It would be fast to print if the printer language was dot by dot straight forward.
Because then the laser printer doesn’t ever need a temporary raster version of the file …
But then there’s little tricks that can be done to smooth out printing of fonts… which are best done by the printer itself.
For that reason, the best print language is a vector format. The printer driver in use is probably emitting “postscript”. The alternative is PCL.
Both are vector … or vector capable. . or they vary from being a simple raster, (Raster means just all the dots, first row,second row,… 30,000th row…)… I think that sometimes the pictures in a file are included as “print this picture here, at scale of 3.5334 times larger, rotation 85.34324345 degrees”… Or smaller allowed , any scale, any rototation.

The problem with slow prints occurs when the a high resolution vector file is sent to the printer… and the file sent to the printer takes up too much memory, and there’s not enough left for the full size temporary raster.
So when it can’t form a full size temporary raster, it can only form a partial raster, perhaps it can form a raster for a tenth … So it reads through the input and draws the first tenth of the print raster… So it has to read through and process the file 10 times to produce the whole page.

So if it it had room only for only 100th of the raster, it would be stuck there reading through the file 100 times !
So yes more RAM solves these problems.

Absolutely a RAM upgrade will help the printer print more complex drawings at higher resolutions. It will also help queuing from multiple users.

Will you notice it? Only you can say.

Years ago, I used to print a lot of large, multi-page TIFF files using an HP 2100M. Used to take a couple of minutes per page. Then I upgraded the printer from 8 MB to 24 MB, and each page started kicking out in about 12 seconds.
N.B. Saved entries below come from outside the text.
MnAuNiIn intermetallic (F-43m, #216), strained +2.25% in shear between [110] and [001] | DFT-PBEsol | mean nearest-neighbour (NN) spacing 2.670 Å | min. In–1NN distance 2.695 Å | longest center-to-vertex distance in the In coordination polyhedron 2.725 Å
BaInSb (I41md), on the lattice of BaInAs | DFT-PBEsol | mean nearest-neighbour (NN) spacing 2.972 Å | average of the 3 shortest interatomic distances from the Sb site 2.722 Å
magnesium tin oxide MgSn7O8 (I4mm, #107), strained +5.4% in shear between [100] and [001] | PBE+D3(BJ) | mean nearest-neighbour (NN) spacing 2.186 Å | min. Mg–1NN distance 1.983 Å | longest center-to-vertex distance in the Mg coordination polyhedron 1.987 Å
Hf2N (dihafnium nitride) (P42/mnm, #136), in the Ti2N lattice | DFT-PBEsol | mean nearest-neighbour (NN) spacing 2.032 Å | average of the 3 shortest interatomic distances from the Hf site 2.062 Å
zirconium vanadium nitride Zr3VN (Cmcm, #63), in the Zr3AlN lattice | DFT-PBE | mean nearest-neighbour (NN) spacing 2.406 Å | average of the 8 shortest interatomic distances from the V site 2.900 Å
C40 vanadium disilicide (P6422, #181), ε = -2.4% along [11-20], all other strain components zero | DFT-r2SCAN | mean nearest-neighbour (NN) spacing 2.463 Å | min. Si–1NN distance 2.455 Å | longest center-to-vertex distance in the Si coordination polyhedron 2.654 Å
niobium tungsten selenide NbW3Se8 (P-6m2, #187), in the NbW3S8 lattice | rev-vdW-DF2 | mean nearest-neighbour (NN) spacing 2.524 Å | average of the 3 shortest interatomic distances from the Se site 2.524 Å
Mo2STe3 (P3m1), +2% biaxial strain in the (0001) plane, other dimensions held | rev-vdW-DF2 | mean nearest-neighbour (NN) spacing 2.646 Å | min. Mo–1NN distance 2.475 Å | longest center-to-vertex distance in the Mo coordination polyhedron 2.747 Å
VMnAg5 intermetallic (Cm, #8), strained +1.12% in shear between [010] and [001] | DFT-PBEsol (remark: not the ground state) | mean nearest-neighbour (NN) spacing 2.789 Å | min. V–1NN distance 2.785 Å | longest center-to-vertex distance in the V coordination polyhedron 2.908 Å
ordered Mo0.5W0.5S2, two-dimensional (2D) nanosheet | DFT-PBE | mean nearest-neighbour (NN) spacing 2.414 Å | vertical height h between the lowest and highest atoms 3.135 Å | lattice parameter a 3.185 Å | length of lattice vector b 5.518 Å | average of the 6 shortest interatomic distances from the W site 2.416 Å
Pd2Au3Cu2Si3 (P2/m), +1.6% uniaxial strain along [010], other dimensions held | DFT-PBEsol | mean nearest-neighbour (NN) spacing 2.466 Å | min. Cu–1NN distance 2.376 Å | longest center-to-vertex distance in the Cu coordination polyhedron 2.882 Å
Sb2Te3, sheet | DFT-PBE | mean nearest-neighbour (NN) spacing 2.928 Å | vertical height h between the lowest and highest atoms 6.523 Å | lattice parameter a 4.295 Å | length of lattice vector b 10.77 Å | average distance from the Te site to the atoms in its nearest-neighbour shell 2.985 Å
wurtzite indium monoarsenide (P63mc, #186) | DFT-PBEsol | mean nearest-neighbour (NN) spacing 2.629 Å | lattice parameter a 4.288 Å | cell parameter along the c axis 7.048 Å | average of the 4 shortest interatomic distances from the In site 2.631 Å [experiment: a = 4.274 Å (wurtzite)]
VAsH (P3m1, #156), in the VAsF lattice | PBE+D3(BJ) | mean nearest-neighbour (NN) spacing 2.098 Å | average of the 3 shortest interatomic distances from the H site 1.853 Å
BaSe3 (barium triselenide) (P-421m, #113), ε = +3% along [100], all other strain components zero | DFT-PBEsol | mean nearest-neighbour (NN) spacing 2.637 Å | min. Ba–1NN distance 3.334 Å | longest center-to-vertex distance in the Ba coordination polyhedron 4.134 Å
CrKAs2O7 (C2, #5), -4.5% biaxial strain parallel to (001), zero out-of-plane strain | DFT-PBEsol | mean nearest-neighbour (NN) spacing 1.799 Å | min. O–1NN distance 1.681 Å | longest center-to-vertex distance in the O coordination polyhedron 1.777 Å
GaTe, sheet, +0.75% biaxial strain in its plane | DFT-PBE | mean nearest-neighbour (NN) spacing 2.594 Å | vertical height h between the lowest and highest atoms 4.998 Å | min. Te–1NN distance 2.712 Å | longest center-to-vertex distance in the Te coordination polyhedron 2.712 Å
SnCdPSb (R3m, #160), in the CdGePSb lattice | DFT-PBEsol | mean nearest-neighbour (NN) spacing 2.530 Å | average of the 4 shortest interatomic distances from the Sn site 2.595 Å
Rh (Fm-3m) | DFT-PBEsol (remark: doubtful) | mean nearest-neighbour (NN) spacing 2.672 Å
CrNbS4 (Cmmm), +2% uniaxial strain along [001], other dimensions held | DFT-PBEsol | mean nearest-neighbour (NN) spacing 2.345 Å | min. Cr–1NN distance 2.307 Å | longest center-to-vertex distance in the Cr coordination polyhedron 2.367 Å
hafnium zirconium nitride HfZr5N6 (Pmmm, #47), strained +1.8% in shear between [010] and [100] | DFT-PBEsol | mean nearest-neighbour (NN) spacing 2.262 Å | min. Zr–1NN distance 2.268 Å | longest center-to-vertex distance in the Zr coordination polyhedron 2.303 Å
In2CO (R-3m, #166), ε = -2.4% along [0001], all other strain components zero | DFT-PBE | mean nearest-neighbour (NN) spacing 2.365 Å | min. O–1NN distance 2.453 Å | longest center-to-vertex distance in the O coordination polyhedron 2.453 Å
GeZnSnO4 (Pmma, #51), in the CdZnSnO4 lattice | DFT-PBE | mean nearest-neighbour (NN) spacing 2.061 Å | average of the 6 shortest interatomic distances from the Ge site 2.348 Å
PbTiO3 (lead(II) titanate) (R3m, #160), in the BaTiO3 lattice | DFT-PBE | mean nearest-neighbour (NN) spacing 1.990 Å | average of the 12 shortest interatomic distances from the Pb site 2.911 Å
copper cobalt germanide CuCo2Ge2 (Pmma, #51), +1.6% biaxial strain parallel to (100), zero out-of-plane strain | DFT-PBE | mean nearest-neighbour (NN) spacing 2.442 Å | min. Ge–1NN distance 2.412 Å | longest center-to-vertex distance in the Ge coordination polyhedron 2.687 Å
SnPbSSe (R3m, #160), +1.6% biaxial strain parallel to (0001), zero out-of-plane strain | DFT-PBEsol | mean nearest-neighbour (NN) spacing 2.957 Å | min. Se–1NN distance 3.000 Å | longest center-to-vertex distance in the Se coordination polyhedron 3.066 Å
ordered Al0.5In0.5CuO2 (P-3m1, #164), in the ScCu2InO4 lattice | DFT-PBEsol | mean nearest-neighbour (NN) spacing 1.927 Å | average of the 6 shortest interatomic distances from the Al site 2.075 Å
ordered Ga0.5Al0.5P0.5Sb0.5 (I212121, #24), strained +3.6% in shear between [100] and [001] | DFT-PBE | mean nearest-neighbour (NN) spacing 2.480 Å | min. P–1NN distance 2.425 Å | longest center-to-vertex distance in the P coordination polyhedron 2.474 Å
GaCu2Zn intermetallic (P4/mmm, #123), in the NiCu2Zn lattice | DFT-PBE | mean nearest-neighbour (NN) spacing 2.547 Å | average of the 12 shortest interatomic distances from the Ga site 2.572 Å
ordered In2S1.5Te1.5, two-dimensional (2D) nanosheet | DFT-PBEsol | mean nearest-neighbour (NN) spacing 2.651 Å | vertical height h between the lowest and highest atoms 7.067 Å | lattice parameter a 3.882 Å | length of lattice vector b 7.044 Å | average of the 6 shortest interatomic distances from the In site 2.849 Å
hafnium niobium oxide HfNbO4 (R-3m, #166), -3% biaxial strain parallel to (0001), zero out-of-plane strain | DFT-PBEsol | mean nearest-neighbour (NN) spacing 2.105 Å | min. O–1NN distance 2.099 Å | longest center-to-vertex distance in the O coordination polyhedron 2.166 Å
cubic barium metatitanate (Pm-3m, #221), -3% biaxial strain parallel to (111), zero out-of-plane strain | DFT-PBE | mean nearest-neighbour (NN) spacing 2.134 Å | min. Ba–1NN distance 2.766 Å | longest center-to-vertex distance in the Ba coordination polyhedron 2.824 Å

So, if you’re sending large files to the printer, yes, a memory upgrade can greatly cut down the processing time.

Thanks for the post. This is encouraging. I placed an order today ($10.00 US) for 128 MB of RAM for the printer.
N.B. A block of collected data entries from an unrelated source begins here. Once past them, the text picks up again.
Computed values

| Crystal | Symmetry | System | experiment | Method | Remark | Result |
|---|---|---|---|---|---|---|
| SrHfGe<sub>2</sub>O<sub>6</sub> | F-43m, No. 216 | lattice parameters set to SrHfPb<sub>2</sub>O<sub>6</sub> values | - | HSE | - | mean nearest-neighbour (NN) spacing 2.207 Å; mean first-shell distance ⟨R⟩ for the Ge site 2.632 Å |
| Ta6CrMo5 | Immm | - | - | r²SCAN | - | density 13.71 g/cm3; mean nearest-neighbour (NN) spacing 2.750 Å; unit cell dimension a 4.518 Å; unit-cell edge length b 6.391 Å; unit-cell parameter c 13.57 Å; ⟨d⟩ from the Cr site to its 8 NNs 2.748 Å |
| TiSTe | Aem2, No. 39 | - | - | r²SCAN | doubtful: it includes the strain energy of another functional's geometry | ΔH<sub>f</sub> -1.2 eV atom⁻¹ |
| Hf3TiN2 | Amm2 | -1% biaxial strain in the (001) plane | - | r²SCAN | - | mean density of states in a window of roughly ±0.2 eV centred on E<sub>F</sub> 0.407 states/eV per atom; strain energy 4.528 meV atom⁻¹; direction-averaged in-plane stress σ<sub>ip</sub> (positive for tension) -4.973 GPa |
| Ni-Co-Al compound Ni<sub>2</sub>Co<sub>4</sub>Al<sub>3</sub> | P-3m1, No. 164 | - | - | HSEsol | - | calculated energy gap 0.0 eV |
| chromium platinum phosphide (CrPt<sub>5</sub>P) | P4/mmm, No. 123 | spins antiparallel between neighbouring (001) planes | - | GGA-PBEsol | - | magnetization M 0.0 μ_B/atom |
| CuCoSnSe4 | Imma | +2% biaxial strain in the (001) plane | - | r²SCAN | - | cell volume per atom 21 Å³ per atom |
| Y-Zn-In compound YZnIn<sub>2</sub> | P4/nmm, No. 129 | - | - | PET-OMAD-S (machine-learned potential) | without LO-TO splitting | highest phonon wavenumber at q = 0 (without LO–TO splitting) 185 cm^-1 |
| Ga<sub>2</sub>Se<sub>3</sub>S<sub>2</sub> | Cm, No. 8 | - | - | GGA-PBEsol | - | calculated energy gap 1.8 eV |
| Ca<sub>3</sub>Fe<sub>2</sub>O<sub>5</sub>Br<sub>2</sub> | I4/mmm, No. 139 | - | - | r²SCAN+D3(BJ) | - | mean density of states in a window of roughly ±0.4 eV centred on E<sub>F</sub> 0.190 states/eV per atom; spin polarisation near the Fermi level -55.51 %; max. atomic spin moment m<sub>s</sub> 3.942 μ_B |
| Ta-W-Mo-Co compound TaWMo<sub>2</sub>Co<sub>12</sub> | P-6m2, No. 187 | biaxially strained by -2% in the (0001) plane | - | r²SCAN | - | out-of-plane strain ε<sub>⊥</sub> for the (0001) orientation 1.675 % |
| Ta<sub>4</sub>TiSSe<sub>9</sub> | R3m, No. 160 | - | - | r²SCAN+rVV10 | - | density 7.633 g/cm3; mean nearest-neighbour (NN) spacing 2.571 Å; unit cell dimension a 3.444 Å; unit-cell parameter c 96.24 Å; ⟨d⟩ from the Ti site to its 6 NNs 2.558 Å |
| Ti2CoCuAl4 | R-3m | -1% biaxial strain in the (11-20) plane | - | GGA-PBEsol | - | cell volume per atom 14 Å³ per atom |
| TlIF<sub>6</sub> | R-3m, No. 166 | - | - | PET-MAD-S 1.6 (machine-learned potential) | - | cell volume per atom 18 Å³ per atom |
| SiSe<sub>2</sub> | Ibam, No. 72 | - | SiSe2 (phase not stated): band gap 2.4 eV | LAK | - | calculated energy gap 2.4 eV |
| Nb3MoCu2Al6 | P3m1 | +1.5% shear strain between [11-20] and [0001] | - | r²SCAN-L | - | mean density of states in a window of roughly ±0.4 eV centred on E<sub>F</sub> 0.337 states/eV per atom |
| V-Ru compound VRu<sub>3</sub> | P6<sub>3</sub>/mmc, No. 194 | - | - | r²SCAN | - | ΔH<sub>f</sub> -0.1 eV atom⁻¹ |
| Cr<sub>2</sub>Se<sub>2</sub>ClI | Pmm2, No. 25 | biaxially strained by +1% in the (001) plane | - | HSE | - | calculated energy gap 1.0 eV |
| CsRbK<sub>2</sub>Sr<sub>4</sub>Bi<sub>4</sub> | I4mm, No. 107 | biaxially strained by +1.6% in the (001) plane | - | GGA-PBEsol | - | calculated energy gap 0.5 eV |
| Ba-Zn-Cd compound BaZnCd<sub>6</sub> | P4/mmm, No. 123 | biaxially strained by +1% in the (110) plane | - | GGA-PBEsol | - | mean density of states in a window of roughly ±0.2 eV centred on E<sub>F</sub> 0.471 states/eV per atom; strain energy 0.910 meV atom⁻¹; direction-averaged in-plane stress σ<sub>ip</sub> (positive for tension) 0.591 GPa |
| CdGeTeO6 | P312 | - | - | GGA-PBEsol | - | bulk modulus B<sub>0</sub> 131 GPa |
| AlSBr | P2<sub>1</sub>/m, No. 11 | - | - | DD-RSH-CAM | - | calculated energy gap 5.2 eV |
| SnV<sub>2</sub>S<sub>5</sub>Te | P3m1, No. 156 | biaxially strained by +0.5% in the (0001) plane | - | DFT-LDA | - | magnetization M 0.1 μ_B/atom |
| Fe-Ga compound Fe<sub>5</sub>Ga | Cmmm, No. 65 | - | - | GGA-PBEsol | - | magnetization M 1.8 μ_B/atom |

I think this has been subjected to graphic creep. At one time, bank statements and the like were just text. Now they have fancy graphics as part of the statement and this has caused the print output to bulk up.
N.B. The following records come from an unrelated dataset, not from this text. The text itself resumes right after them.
Computed values

NiFe3B2 [Cmcm], ε_biax = -1% in the (001) plane by PET-OMat-S (machine-learned potential) => energy relative to the unstrained cell 2.200 meV/atom, mean in-plane stress, positive in tension -3.937 GPa
Cd2ZnS2Se [P3m1], +3.6% uniaxial strain along [11-20] by DFT (PBE) => energy relative to the unstrained cell 5.109 meV/atom, uniaxial stress, positive in tension 1.883 GPa
In3Sc2YN6 [Cm], ε_biax = -1.2% in the (001) plane by MACE-MPA-0 (machine-learned potential) => energy relative to the unstrained cell 3.136 meV/atom, mean in-plane stress, positive in tension -3.356 GPa
pyrite-type CdS2, under uniaxial strain of +3% in the [111] direction by PET-OMat-S (machine-learned potential) => energy relative to the unstrained cell 3.922 meV/atom, uniaxial stress, positive in tension 1.906 GPa
wurtzite AlN [P63mc], uniaxial strain ∥ [11-20]: +2%, transverse dimensions constant by DFT-LDA => energy relative to the unstrained cell 4.830 meV/atom, uniaxial stress, positive in tension 7.408 GPa
ordered Zn0.25Cd0.75Se [I-42m], under uniaxial strain of -0.8% in the [110] direction by DFT-LDA => energy relative to the unstrained cell 0.158 meV/atom, uniaxial stress, positive in tension -0.286 GPa
CdTeMoO6 [P-421m], (001) biaxial strain, ε∥ = +2.4%, ε⊥ = 0 by PET-OMat-S+D3(BJ) (machine-learned potential) => energy relative to the unstrained cell 9.088 meV/atom, mean in-plane stress, positive in tension 4.029 GPa
WSeTe [P-6m2], ε_biax = +3% in the (0001) plane by rev-vdW-DF2 => energy relative to the unstrained cell 21.94 meV/atom, mean in-plane stress, positive in tension 4.908 GPa
ZnCu2O4 [I41/a], ε_biax = -1% in the (110) plane by DFT (PBEsol) => energy relative to the unstrained cell 1.102 meV/atom, mean in-plane stress, positive in tension -1.640 GPa
SnCu2Ag [Pmn21], ε_biax = -1% in the (001) plane by PET-OMAD-S (machine-learned potential) => energy relative to the unstrained cell 1.285 meV/atom, mean in-plane stress, positive in tension -1.306 GPa
SnPb2SSe2 [Immm], under uniaxial strain of +0.75% in the [100] direction by DFT (PBE) => energy relative to the unstrained cell 0.294 meV/atom, uniaxial stress, positive in tension 0.433 GPa
GeSbSe [Pnna], -0.75% biaxial strain in the (001) plane by PBE+D3(BJ) => energy relative to the unstrained cell 0.695 meV/atom, mean in-plane stress, positive in tension -0.501 GPa
Pt2Mo-type Ni2V, ε_biax = -0.75% in the (010) plane by MEAM (force field) (remark: doubtful: it relaxed to a cell whose proportions differ from the given one's by over 8%) => energy relative to the unstrained cell 2.223 meV/atom, mean in-plane stress, positive in tension -3.973 GPa
B4 MgO, (10-10) biaxial strain, ε∥ = +2%, ε⊥ = 0 by r2SCAN+D3(BJ) => energy relative to the unstrained cell 6.631 meV/atom, mean in-plane stress, positive in tension 5.070 GPa
Al4In3P3As4 [R3m], under uniaxial strain of -1.6% in the [0001] direction by DFT-LDA (remark: doubtful: it includes the strain energy of another functional's geometry) => energy relative to the unstrained cell 0.424 meV/atom
zinc blende AlP, under uniaxial strain of +0.8% in the [110] direction by GFN1-xTB (tight binding) => energy relative to the unstrained cell 0.422 meV/atom, uniaxial stress, positive in tension 0.760 GPa
VTaN2 [P-6], ε_biax = -2% in the (0001) plane by PET-OMAD-S (machine-learned potential) => energy relative to the unstrained cell 16.84 meV/atom, mean in-plane stress, positive in tension -13.32 GPa
InScAl6N8 [R-3m], (0001) biaxial strain, ε∥ = +2%, ε⊥ = 0 by DFT (PBE) => energy relative to the unstrained cell 13.28 meV/atom, mean in-plane stress, positive in tension 11.08 GPa
B3N2P [Cm], under uniaxial strain of -1.2% in the [010] direction by GFN1-xTB (tight binding) => energy relative to the unstrained cell 2.008 meV/atom, uniaxial stress, positive in tension -6.946 GPa
wurtzite CdO [P63mc], -1% biaxial strain in the (11-20) plane by DFT (PBEsol) => energy relative to the unstrained cell 0.751 meV/atom, mean in-plane stress, positive in tension -0.648 GPa
TeSe11 [C2], -1.2% biaxial strain in the (001) plane by PBE+D3(BJ) => energy relative to the unstrained cell 0.854 meV/atom, mean in-plane stress, positive in tension -0.412 GPa
WTiO5 [Amm2], ε_biax = -1.2% in the (001) plane by DFT (PBE) => energy relative to the unstrained cell 6.378 meV/atom, mean in-plane stress, positive in tension -6.141 GPa
TaV4WC6 [P-6], -1.6% biaxial strain in the (0001) plane by PET-OMat-S (machine-learned potential) => energy relative to the unstrained cell 9.501 meV/atom, mean in-plane stress, positive in tension -9.868 GPa
NiCoFe6 [Amm2], (001) biaxial strain, ε∥ = +1%, ε⊥ = 0 by EAM (force field) => energy relative to the unstrained cell 2.820 meV/atom, mean in-plane stress, positive in tension 3.809 GPa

I think in 2000 I paid $1500.00 for this HP4050N. Might have cost $200.00 or more to add 128 MB of RAM back in 2000. But I have to say, for many years the 16 MB of RAM in the printer was fine for 99% of the printing.

I really enjoy these stories of inexpensive upgrades breathing new life into old yet reliable equipment. Please keep us updated about whether the extra RAM helps.

I will report back when it arrives in another week or so.

I told a friend of mine who also works in IT about this, and he said “Send me a photo of the RAM you need. I might have some lying around to send you”. Another friend said, “$10.00 with free shipping for 128 MB? Why didn’t you order two?”. I had to explain that the HP4050N has a max ram capacity of 200 MB.:cool:

No. I tried the RAM upgrade on the HP4000, because it didn’t cost much and was worth trying, but no.

The 4050 is already a RAM upgrade from the 4000, so even more no.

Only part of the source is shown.